_GIVEN PASSAGE_
List¶

obstore.list ¶

list(
    store: ObjectStore,
    prefix: str | None = None,
    *,
    offset: str | None = None,
    chunk_size: int = 50,
) -> ListStream[Sequence[ObjectMeta]]

list(
    store: ObjectStore,
    prefix: str | None = None,
    *,
    offset: str | None = None,
    chunk_size: int = 50,
    return_arrow: Literal[True],
) -> ListStream[RecordBatch]

list(
    store: ObjectStore,
    prefix: str | None = None,
    *,
    offset: str | None = None,
    chunk_size: int = 50,
    return_arrow: Literal[False],
) -> ListStream[Sequence[ObjectMeta]]

list(
    store: ObjectStore,
    prefix: str | None = None,
    *,
    offset: str | None = None,
    chunk_size: int = 50,
    return_arrow: bool,
) -> ListStream[RecordBatch] | ListStream[Sequence[ObjectMeta]]

list(
    store: ObjectStore,
    prefix: str | None = None,
    *,
    offset: str | None = None,
    chunk_size: int = 50,
    return_arrow: bool = False,
) -> ListStream[RecordBatch] | ListStream[Sequence[ObjectMeta]]

List all the objects with the given prefix.

Prefixes are evaluated on a path segment basis, i.e. foo/bar/ is a prefix of foo/bar/x but not of foo/bar_baz/x. List is recursive, i.e. foo/bar/more/x will be included.

Examples:

Synchronously iterate through list results:

import obstore as obs
from obstore.store import MemoryStore

store = MemoryStore()
for i in range(100):
    obs.put(store, f"file{i}.txt", b"foo")

stream = obs.list(store, chunk_size=10)
for list_result in stream:
    print(list_result[0])
    # {'path': 'file0.txt', 'last_modified': datetime.datetime(2024, 10, 23, 19, 19, 28, 781723, tzinfo=datetime.timezone.utc), 'size': 3, 'e_tag': '0', 'version': None}
    break

Asynchronously iterate through list results. Just change for to async for:

stream = obs.list(store, chunk_size=10)
async for list_result in stream:
    print(list_result[2])
    # {'path': 'file10.txt', 'last_modified': datetime.datetime(2024, 10, 23, 19, 21, 46, 224725, tzinfo=datetime.timezone.utc), 'size': 3, 'e_tag': '10', 'version': None}
    break

Return large list results as Arrow. This is only a performance optimization; it returns the same information in columnar table form. This is most useful with large list operations (you may also want to increase the chunk_size parameter to increase the number of items per emitted record batch).

stream = obs.list(store, chunk_size=1000, return_arrow=True)
# Stream is now an iterable/async iterable of `RecordBatch`es
for batch in stream:
    print(batch.num_rows) # 100

    # If desired, convert to a pyarrow RecordBatch (zero-copy) with
    # `pyarrow.record_batch(batch)`
    break

Collect all list results into a single Arrow RecordBatch.

stream = obs.list(store, return_arrow=True)
batch = stream.collect()

Note

The order of returned ObjectMeta is not guaranteed

Note

There is no async version of this method, because list is not async under the hood, rather it only instantiates a stream, which can be polled in synchronous or asynchronous fashion. See ListStream.

_ABOUT THIS EXERCISE_
List every parameter name that appears in the signatures of list( in the obstore.list page, giving each name once and in the order in which it first appears.

_AVAILABLE DATA_

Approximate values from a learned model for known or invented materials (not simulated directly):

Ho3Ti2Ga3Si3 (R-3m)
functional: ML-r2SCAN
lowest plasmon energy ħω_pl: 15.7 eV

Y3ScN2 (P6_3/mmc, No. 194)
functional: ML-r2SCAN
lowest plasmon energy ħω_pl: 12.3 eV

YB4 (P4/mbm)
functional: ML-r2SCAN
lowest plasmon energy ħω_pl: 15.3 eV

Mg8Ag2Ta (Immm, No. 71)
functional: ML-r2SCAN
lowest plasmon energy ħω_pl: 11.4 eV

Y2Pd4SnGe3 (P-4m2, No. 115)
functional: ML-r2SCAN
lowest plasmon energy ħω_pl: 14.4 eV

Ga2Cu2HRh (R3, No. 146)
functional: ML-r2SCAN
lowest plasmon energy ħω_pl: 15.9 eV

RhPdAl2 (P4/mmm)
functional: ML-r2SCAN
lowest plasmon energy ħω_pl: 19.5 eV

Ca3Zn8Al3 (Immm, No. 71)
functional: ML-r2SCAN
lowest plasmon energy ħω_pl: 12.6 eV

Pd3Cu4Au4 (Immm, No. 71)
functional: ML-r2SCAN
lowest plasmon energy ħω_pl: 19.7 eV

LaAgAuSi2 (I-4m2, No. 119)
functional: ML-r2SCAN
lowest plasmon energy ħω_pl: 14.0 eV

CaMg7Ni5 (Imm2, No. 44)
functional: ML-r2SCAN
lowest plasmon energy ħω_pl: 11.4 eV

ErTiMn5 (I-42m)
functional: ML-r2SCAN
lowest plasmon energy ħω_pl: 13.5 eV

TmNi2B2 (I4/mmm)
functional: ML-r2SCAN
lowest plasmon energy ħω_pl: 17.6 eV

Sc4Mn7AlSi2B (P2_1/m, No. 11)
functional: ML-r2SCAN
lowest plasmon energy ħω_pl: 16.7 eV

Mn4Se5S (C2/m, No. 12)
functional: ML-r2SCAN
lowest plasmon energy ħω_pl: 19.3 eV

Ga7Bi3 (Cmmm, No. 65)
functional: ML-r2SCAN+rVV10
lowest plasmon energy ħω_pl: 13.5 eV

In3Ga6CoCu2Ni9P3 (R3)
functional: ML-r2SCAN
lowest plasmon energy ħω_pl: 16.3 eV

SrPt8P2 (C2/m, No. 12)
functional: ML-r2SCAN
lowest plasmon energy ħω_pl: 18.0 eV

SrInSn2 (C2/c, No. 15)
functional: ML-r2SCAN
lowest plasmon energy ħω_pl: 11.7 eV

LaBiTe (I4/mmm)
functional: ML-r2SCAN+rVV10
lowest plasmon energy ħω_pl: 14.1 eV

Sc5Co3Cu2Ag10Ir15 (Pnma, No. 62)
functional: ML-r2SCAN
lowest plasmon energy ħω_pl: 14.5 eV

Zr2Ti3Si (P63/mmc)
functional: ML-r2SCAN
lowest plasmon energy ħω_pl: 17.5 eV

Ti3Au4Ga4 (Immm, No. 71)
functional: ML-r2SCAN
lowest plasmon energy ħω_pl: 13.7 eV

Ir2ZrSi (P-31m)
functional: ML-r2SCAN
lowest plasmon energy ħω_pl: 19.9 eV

---

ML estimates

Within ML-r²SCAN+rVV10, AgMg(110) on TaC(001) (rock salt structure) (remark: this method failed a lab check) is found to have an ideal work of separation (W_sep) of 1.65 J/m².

_RESPONSE FOR THIS EXERCISE_
store, prefix, offset, chunk_size, return_arrow